His father and the doctor then agreed that Tiga Belas, or 13, should be his name as he was the 13th child. The suggestion worked. Two more children born to his parents died, but he lived on.
To further break the jinx it was suggested he live with another family for a few years and so he grew up with a Chinese family for seven years before returning to his parents. Now he gets along fine with his real and foster parents.
"Personally, I feel any event in my life connected with this number 13 is coincidental," says D13, who speaks fluent English. "Perhaps they seem significant because I am always conscious that there is one day in a month 12 times a year that connotes my name."
But, despite that, there are many coincidences. He joined the Kota Belud district office in 1974, receiving the good news of being accepted in government on Jan. 13.
In 1976 he was transferred to Kota Kinabalu as state training officer and took up his new post on Jan. 13. He met his wife on Jan. 13, 1971, when both were students in Kota Belud.
When he went for a one-year training course here in 1978, the letter came on July 13. When he joined the Sabah education office in 1982, the letter came July 13 also.

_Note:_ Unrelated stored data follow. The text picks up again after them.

Calculated properties

- BiScO3 (Pnma, orthorhombic), uniaxial strain ∥ [100]: -3%: PBEsol volume per atom 13 A^3/atom [expt.: unstrained BiScO3 (C2): volume = 13.73 Å³/atom (diffraction)]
[r2SCAN+rVV10] monoclinic ZrO2, space group P21/c, doped with neodymium (12.5% of cation sites) and containing 3.12% compensating oxygen vacancies, 0 GPa, Zr28Nd4O62 quasirandom supercell, single configuration: Q_Bader(Nd), mean = 2.21 e, Q_Bader(Zr), mean = 2.67 e, Q_Bader(O), mean = -1.35 e
[r2SCAN+rVV10] polar orthorhombic HfO2 (space group 29) with cation-site Nd at 6.25% and compensating O vacancies on 1.56% of the O sublattice, (111) thin film under 0% biaxial strain, one quasirandom Hf30Nd2O63 supercell: Q_Bader(Nd), mean = 2.20 e, Q_Bader(Hf), mean = 2.73 e, Q_Bader(O), mean = -1.37 e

Computed values

DFT-r2SCAN gives Ta2RhCu (P4mm) a volume per atom of 15.4 Å³ per atom.
DFT-r2SCAN gives MoIrP (Pnma) a volume per atom of 13.8 Å³ per atom.
DFT-r2SCAN predicts that Ba6NiAgAu2 (R3) has a volume per atom of 42.9 Å³ per atom.
r²SCAN+rVV10 gives Fr₂NaTlCl₆ (Fm3̄m) a volume per atom of 30.1 Å³ per atom.
DFT-r2SCAN gives AgAu₄Zn₇ (P1̄) a volume per atom of 16.2 Å³ per atom.
DFT-r2SCAN predicts that MnRhZn (Cm) has a volume per atom of 13.8 Å³ per atom.
r²SCAN+rVV10 gives TlCuRuCl₆ (P2₁) a volume per atom of 24.6 Å³ per atom.
DFT-r2SCAN gives Zr₂CoCu (P2₁/m) a volume per atom of 16.9 Å³ per atom.
DFT-r2SCAN gives RbNaPtS₂ (Cmc2₁) a volume per atom of 24.0 Å³ per atom.
r²SCAN+rVV10 predicts that Cs4HfTe4 (I-42m) has a volume per atom of 49.9 Å³ per atom.
DFT-r2SCAN predicts that Ti₄Ge₂CO (P3̄m1) has a volume per atom of 13.0 Å³ per atom.
r²SCAN+rVV10 gives MnIn2SeS3 (P1) a volume per atom of 25.3 Å³ per atom.
DFT-r2SCAN gives LiPuO₃ (Pnma) a volume per atom of 12.6 Å³ per atom.
r²SCAN+rVV10 gives Cs2CdHfTe4 (Fddd) a volume per atom of 42.6 Å³ per atom.
DFT-r2SCAN gives Ti₂V₂Pd (I4/mmm) a volume per atom of 14.8 Å³ per atom.
r²SCAN+rVV10 predicts that Cs₂GeBr₂Cl₄ (I4/mmm) has a volume per atom of 30.5 Å³ per atom.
Simulation summary

Formula & Space group & Case & Theory & Remark & Transition level ε(−/0) measured from the VBM [eV] & Transition level ε(−/0) measured down from the CBM [eV] \\
\hline
HfSiO4 & I41/amd & La on Si's site & DD-RSH-CAM & less sure for a partly filled d or f shell; a charge may not be stable; this method missed its lab check & 3.29 & 5.57 \\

Computed values

In2W3O12 (Pbcn) | AM05 | computed energy gap 4.16 eV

With r2SCAN+rVV10, we obtain for Na2PuZrTe4 (space group P2/m) an average partial charge on sodium by Bader partitioning of 0.85 e, an average partial charge on plutonium by Bader partitioning of 1.50 e, an average partial charge on zirconium by Bader partitioning of 1.71 e and an average partial charge on tellurium by Bader partitioning of -1.23 e. With r2SCAN shifted to the HSE06 gap, we obtain for RbBa2OsO5 (space group Immm) a calculated energy difference ΔE (absorption onset minus band gap) of 0.02 eV, an absorption threshold for vertical transitions at α = 10 μm⁻¹ of 2.71 eV, a direct optical absorption coefficient α at λ = 589 nm of 0.00 per μm and a maximum theoretical PV efficiency for a 0.5-micrometer-thick absorber (direct absorption only) of 9.2 %. Calculations on C2H6O2 (space group P2_12_12_1) with r2SCAN+rVV10 yield an electron DOS effective mass of 1.5 m₀, an effective conduction band density of states (300 K) of 4.8e+19 cm⁻³, an energy distance from the lowest conduction band to the next of 0.64 eV, a hole mass of 8.5 m₀, a hole density-of-states effective mass of 12 m₀ and a N_V (300 K) of 1e+21 cm⁻³. With r2SCAN+rVV10, we obtain for RbNa2I3 (space group Immm) a d_NN(Na–I) of 3.07 Å and a d_NN(Rb–I) of 3.79 Å. Calculations on Sc5Al (space group P4/mmm) with r²SCAN yield a d_NN(Sc–Al) of 2.96 Å and a shortest Sc–Sc bond length of 3.23 Å. Calculations on La4Rh2Ag (space group Cc) with r²SCAN yield an average Bader volume of La of 25.1 Å³, an average Bader volume of Rh of 30.5 Å³ and an average Bader volume of Ag of 30.6 Å³. With HSE06, we obtain for K2IrOs3O12 (space group C2) a calculated E_g (direct) of 0.18 eV. Calculations on Ca3Co2Ga3 (space group C2/m) with r²SCAN yield a magnetization M of 0.00 μB per atom. With r2SCAN+U, we obtain for Tl3Mg2VF9 (space group P-3m1) a magnitude of m_s(V) with SOC of 2.30 μB and a total spin magnetic moment with spin-orbit coupling of 3.00 μB per formula unit. Calculations on Nb4AuB2S (space group P-6m2) with r²SCAN yield a real part of the relative permittivity at 633 nm of -1.1 and an imaginary part of the dielectric constant at a wavelength of 633 nm of 14. With HSE06, we obtain for LiTlCoF6 (space group P4_2nm) a magnitude of the largest Co magnetic moment within atomic spheres of 2.66 μB. With r²SCAN, we obtain for Ti2TaPt (space group Ama2) an average Bader volume of Ti of 10.9 Å³, an average Bader volume of Ta of 17.5 Å³ and an average Bader volume of Pt of 25.6 Å³. With r²SCAN, we obtain for Sr6Bi2Al12O27 (space group R3) a K_0 of 90 GPa. Calculations on Ag2CdSnTe4 (space group I-42m) with r2SCAN+rVV10 yield a conduction-band effective mass of 0.05 m₀. Calculations on Ca2Au4ZnAl3 (space group P-4m2) with r²SCAN yield an absorption cross section per particle volume (C_abs/V) for a small sphere immersed in water, 400 to 700 nm of 22 μm²/μm³ and an absorption cross section per particle volume (C_abs/V) for a small sphere immersed in water, 700 to 1350 nm of 3.8 μm²/μm³. Calculations on Tl4TeCl2 (space group I-42d) with r2SCAN shifted to the HSE06 gap + spin-orbit coupling yield a refractive index extrapolated to infinite wavelength of 2.95, an electronic part of the relative permittivity (ε_el) of 8.73, a n(589 nm) of 3.73, an optical anisotropy Δn in the long-wavelength limit of 0.172, a 589 nm birefringence of 0.418 and an absorption threshold for vertical transitions at α = 1 μm⁻¹ of 1.51 eV.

| formula | system | method | remark | workfunction [eV] |
|---|---|---|---|---|
| Fe2AsCl | 2D sheet, -0.8% uniaxial strain along a shortest lattice vector | GGA-PBEsol | doubtful | 5.27 |
| MoVS4 | sheet, -1.6% uniaxial strain in its plane, at right angles to a shortest lattice vector | PW91 | - | 5.89 |
| TiHfPTe2 | sheet | GGA-PBEsol | - | 4.98 |
| Cr3Se4 | 2D sheet, +2% uniaxial strain along a shortest lattice vector | HSE | doubtful: this k-mesh is coarse for a metal | 5.08 |
| Sn2SiTe4Se2 | 2D sheet | r²SCAN | - | 5.28 |
| TiSSe | 2D sheet, -2.4% uniaxial strain in its plane, at right angles to a shortest lattice vector | GGA-PBEsol | - | 5.51 |
| GeSSe | sheet, -1.2% uniaxial strain in its plane, at right angles to a shortest lattice vector | DFT-LDA | doubtful | 5.53 |
| Ta3CrSe8 | 2D sheet | GGA-PBEsol | - | 4.70 |
| Zn2SeTe | sheet | GGA-PBE | - | 4.59 |
| MoTaS2Te2 | 2D sheet | GGA-PBE | - | 4.46 |
| SnSTe | 2D sheet | HSE | doubtful: this k-mesh is coarse for a metal | 5.05 |
| MoReS4 | sheet, -0.8% biaxial strain in its plane | GGA-PBE | - | 4.49 |
| Ti2GeO2 | 2D sheet | WC | doubtful | 5.20 |
| NbWS4 | sheet, +1.5% biaxial strain in its plane | GGA-PBE | - | 5.96 |
| Nb2Se3Te | 2D sheet, +3% biaxial strain in its plane | DFT-LDA | doubtful | 5.74 |
| TaWSe4 | sheet | RPBE | - | 5.20 |
| TiZrSe2Te2 | 2D sheet, on the lattice of HfZrSe2Te2 | GGA-PBE | doubtful | 4.92 |
| PdTaNbS6 | sheet, +3% biaxial strain in its plane | AM05 | - | 5.57 |
| Nb2SSe3 | 2D sheet, on the lattice of Re2SSe3 | r²SCAN | doubtful | 5.45 |
| NiFePBr | 2D sheet, +1.6% uniaxial strain in its plane, at right angles to a shortest lattice vector | r²SCAN | doubtful | 4.87 |
| TaSe2 | 2D sheet | GGA-PBE | - | 5.39 |
| SbNbTe4 | sheet | DFT-LDA | doubtful | 4.61 |
| TaSSe | 2D sheet | DFT-LDA | doubtful | 5.75 |
| GeSc2SeTe3 | 2D sheet | GGA-PBEsol | doubtful | 4.70 |
| ZrTiSe4 | 2D sheet | PBE+SOC | doubtful | 5.33 |
| TaMoSe4 | 2D sheet, -1.2% biaxial strain in its plane | GGA-PBE | - | 5.52 |
| NbTe2 | 2D sheet | GGA-PBE | - | 5.03 |
| Cu2SeTe | 2D sheet | HSE | doubtful: this k-mesh is coarse for a metal | 6.00 |
| WTaSTe3 | sheet | GGA-PBEsol | doubtful | 4.79 |
| TaSnS4 | 2D sheet | PW91 | - | 5.66 |
| PdTiMoSe6 | 2D sheet, -1.2% biaxial strain in its plane | GGA-PBE | doubtful | 5.14 |
| WS2 | 2D sheet | DFT-LDA | - | 5.13 |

SevenNet-0 (machine-learned potential) run on B2 NbRu (Pm-3m) (remark: without LO-TO splitting) finished: highest zone-center phonon frequency = 39 cm⁻¹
Calculated properties

Si(100)-(2×1):Cl surface (one Cl per dimer atom) after substitution of F for Cl at 5.1 sites/nm², recoil ejection of SiF from the surface, surface-normal impulse toward the vacuum on all of SiF, linked to the slab by 3 Si–Si bonds, its Si located 1.93 Å below the uppermost atom, 1.18 nm² cell at 0 K; PBEsol on r2SCAN geometries (remark: the same calculation in r2SCAN missed its lab check on differences between elements' cohesive energies); E_removal (neutral SiF to infinite separation, unrelaxed) 6.16 eV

formula & symmetry & case & method & remark & result & experiment \\
\hline
In$_2$GeSiO$_7$ & Cm, no. 8 & $\mathrm{v_{O}}^{0}$ defect (site 2 of 5), vs. pure elements, 33 atoms/cell & GGA-PBE & - & formation enthalpy 3.2 eV & - \\
IrCuAl$_2$ & Cmme, no. 67 & (110)-oriented surface, 6.5 Å thin film & PET-OMat-S (machine-learned potential) & - & γ$_{surf}$ 1.5 J m-2 & - \\
CdSiCTe & R3m & (11-20) surface, 5.8 Å film & LDA & - & valence band maximum below the vacuum level 5.4 eV & - \\
AgInSn & P3m1, no. 156 & (11$\bar{2}$0)-oriented surface, 3.5 Å thin film & r²SCAN & - & γ$_{surf}$ 0.6 J m-2 & - \\
In$_4$GaP$_4$As & Cm, no. 8 & $\mathrm{Se_{P}}$ defect (site 1 of 4), 1 of 12 replaced & GGA-PBE & - & lattice constant a 7.325 Å; length of lattice vector b 4.219 Å; lattice parameter c 17.30 Å; ⟨d$_{NN}$⟩ (dopant site, 4-fold coordination) 2.750 Å; volumetric strain based on volume per atom 2.052 % & - \\
ordered Sc$_{0.6}$In$_{0.4}$N & C2/m, no. 12 & - & PET-MAD-S 1.6 (machine-learned potential) & - & bulk modulus B 198 GPa & - \\
Pd & Fm-3m & (111) surface, 17.9 Å film & GGA-PBEsol & - & density of states N(E) averaged over approximately E$_F$ ± 0.2 eV 2.146 states/eV per atom & - \\
AuBr (gold monobromide) & - & $\mathrm{Te_{Br}}$ defect in a sheet, Te doping level: 25% & AM05 & doubtful: the cells may differ in a second way, such as a distortion that only some of them made, so their differences needn't come from the stated change & vacuum work function 5.3 eV & - \\
AgAl5 & C2/m & (100) surface, 14.1 Å film & EAM (force field) & - & γ$_{surf}$ 1.0 J m-2 & - \\
orthorhombic sodium fluoborate & - & $\mathrm{v_{F}}^{0}$ defect (site 2 of 2), 36-atom supercell & GGA-PBEsol & - & net spin magnetisation per cell 1 Bohr magnetons; max. atomic spin moment m$_s$ 0.132 Bohr magnetons & - \\
Ga$_3$AlN$_3$As & P3m1, no. 156 & $\mathrm{v_{Ga}}^{0}$ defect (next to 3 N), vs. pure elements, 32 atoms/cell & revPBE & doubtful: it includes the strain energy of another functional's geometry & formation enthalpy -1.1 eV & - \\
SnPbAl$_4$O$_8$ & Pm, no. 6 & - & GGA-PBEsol & - & ΔH$_f$ -2.5 eV/atom & - \\
ordered Si$_{1.5}$Ge$_{0.5}$C & I$\bar{4}$m2, no. 119 & (100)-oriented surface, 6.5 Å thin film & GGA-PBEsol & - & γ$_{surf}$ 1.4 J m-2 & - \\
In$_2$NP & P3m1, no. 156 & - & PET-OMat-S (machine-learned potential) & - & mean atomic volume 21 Å³ per atom & - \\
MoNbS2Se2 & P3m1 & - & LDA & - & density of states N(E) averaged over approximately E$_F$ ± 0.4 eV 0.387 states/eV per atom & - \\
Te4S5 & P1 & - & r2SCAN+rVV10 & - & ΔH$_f$ 0.0 eV/atom & - \\
In2GaAl2As5 & Cm & (010) surface, 4.2 Å film & GGA-PBE & - & γ$_{surf}$ 0.4 J m-2 & - \\
La$_2$Pd$_2$Pt$_2$Ga$_3$Al$_3$ & P$\bar{3}$m1, no. 164 & - & PW91 & - & calculated E$_g$ 0.0 eV & - \\
ordered Mg$_{0.6}$Zn$_{0.4}$O & C2/m, no. 12 & $\mathrm{v_{O}}^{0}$ defect (next to 5 Mg and 1 Zn), 30-atom supercell & PBE0@PBE & - & calculated max. energy gap near E$_F$ 4.193 eV; calculated E$_{LUMO}$ − E$_{HOMO}$ 4.193 eV & - \\
WMo$_2$S$_6$ & Cm, no. 8 & - & LDA & - & calculated E$_g$^dir 0.918 eV & - \\
wurtzite InP & P63mc & (11-20) surface, 4.1 Å film & GGA-PBEsol & - & valence band maximum below the vacuum level 5.6 eV & InP (F-43m): ionisation energy = 5.75 eV \\
TlPbI$_3$ (thallium lead iodide) & Cmcm, no. 63 & - & MACE-MPA-0 (machine-learned potential) & - & mean atomic volume 44 Å³ per atom & volume = 40.81 Å³/atom (diffraction) \\
TiPtSi & F$\bar{4}$3m, no. 216 & (110)-oriented surface, 10.4 Å thin film & GGA-PBE & - & valence band maximum below the vacuum level 4.2 eV & - \\
InGa5As6 & P31m & neutral In-on-Ga antisite (site 2 of 2), 36-atom cell, from the pure elements & LDA & doubtful: it includes the strain energy of another functional's geometry & formation enthalpy 0.3 eV & - \\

He was posted to the state development office on Aug. 13, 1984. When he was promoted as assistant director the letter came on Sept. 13, 1985. He was nominated vice president of the Sabah United Bajau Assn. on Sept. 13, 1986.
He also remembers Feb. 13, 1981, when he bought a second-hand car with the license plate D13. He still has the car.
What do friends and colleagues call him? Some call him Datu, but others just yell the number 13. Some foreigners call him Mr. 13. Others call him D13. He say he does not mind what people call him.